The other thing I wanted to know about was hinted at, and then we moved swiftly on. I want to know what the plan is for BBC management. It will be great from now on, apparently. How? Well, pan-BBC boards will be reduced. James Purnell said on The Media show that there were 60 of them. Yes, I kid you not. Sixty. Obviously management needs to be streamlined and made sensible, as Lord Hall said. But how? When? At the same time the BBC is going to be more interactive with you, listen to your views more, have forums and meetings and questionnaires and cookies to find out what YOU want. How can they do this without more staff? Aaargh. It’s a terrible bind that they are in.
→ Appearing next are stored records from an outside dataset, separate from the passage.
When PtMoS4 [P-6m2, #187] is calculated with rev-vdW-DF2, the enthalpy of formation is -0.45 eV per atom.

When AlInSb2 [P-6m2, #187] is calculated with DFT-PBEsol, the enthalpy of formation is 0.16 eV per atom.

When ReTiS4 [P-6m2, #187] is calculated with rev-vdW-DF2, the enthalpy of formation is -0.88 eV per atom.

We ran MACE-MPA-0 (machine-learned potential) on Na2SeO [P31m, #157] and found that its enthalpy of formation is -1.06 eV per atom.

We ran DFT-r2SCAN on ScLa2O2 [I4/mmm, #139] (remark: doubtful: a missing or small moment may come from starting with too little spin, or none) and found that its enthalpy of formation is -2.22 eV per atom.

We ran DFT-PBE on VNb2Hf2C5 [R3m, #160] (remark: doubtful: it includes the strain energy of another functional's geometry) and found that its enthalpy of formation is -0.70 eV per atom.

When Zr2Sr2O3Te3 [Pmmm, #47] is calculated with DFT-PBE, the enthalpy of formation is -1.75 eV per atom.

We ran RPBE on hexagonal TaB2 (remark: doubtful: it includes the strain energy of another functional's geometry) and found that its enthalpy of formation is -0.62 eV per atom. In the lab, TaB2 (P6/mmm) shows a formation enthalpy of -50.2 kcal/mol, or -0.726 eV/atom.

When Ga5CuSe8 [P-42m, #111] is calculated with DFT-r2SCAN (remark: doubtful: it includes the strain energy of another functional's geometry), the enthalpy of formation is -0.66 eV per atom.

We ran DFT-PBE on SnSiO4 [C2] and found that its enthalpy of formation is -2.04 eV per atom.

We ran DFT-PBEsol on Ir3RuO8 [R-3, #148] and found that its enthalpy of formation is -0.90 eV per atom.

When Sn2S3Se [P3m1, #156] is calculated with PBE+D3(BJ), the enthalpy of formation is -0.50 eV per atom.

When TaLi7O6 [R3, #146] is calculated with DFT-PBEsol, the enthalpy of formation is -2.27 eV per atom.

When Pd2CaBaSi2 [Pmm2, #25] is calculated with PET-MAD-S 1.6 (machine-learned potential), the enthalpy of formation is -0.71 eV per atom.

We ran MACE-MPA-0 (machine-learned potential) on GaIn2P3 [Cm, #8] (Cm order) and found that its enthalpy of formation is -0.28 eV per atom.

When HfZrN2 [P4mm] is calculated with DFT-PBE (remark: doubtful: it includes the strain energy of another functional's geometry), the enthalpy of formation is -1.95 eV per atom.

We ran DFT-PBE on HfZr [R-3m] and found that its enthalpy of formation is 0.06 eV per atom.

Not to worry though because everything is going to be better – more creative, more risk taking, more local, more national, more exciting, more reliable, more personalised, more collective. We are all going to be so happy! I asked the man sitting next to me at the speech, what he thought. He said he was only really interested in the development of 3D TV which he thought the BBC didn’t do much of. I hadn’t even thought about that! Do Tony and James really understand the vast numbers of well-informed people with hugely differing demands out there? They are making big, big promises without any indication of how they will deliver to over 60 million individuals. I’m sorry, but it really was rather a 2D speech, and the worst of it was that the questions I’ve asked won’t go away. The speech was not so much Netflix as net curtain – a thin veil with holes in, stopping you from looking too closely. But I do want to look close up, with my nose right against the window. Can we have another speech soon, perhaps with a little light shone into the dark corners of future funding, management re-organisation, reformation of the Trust, relationships with commercial broadcasters? If it really is our BBC then we have a right to know the truth about the state that it is in. No more net curtains. If you really want us to feel like the owners, then let us see right inside the property. Cracks and all.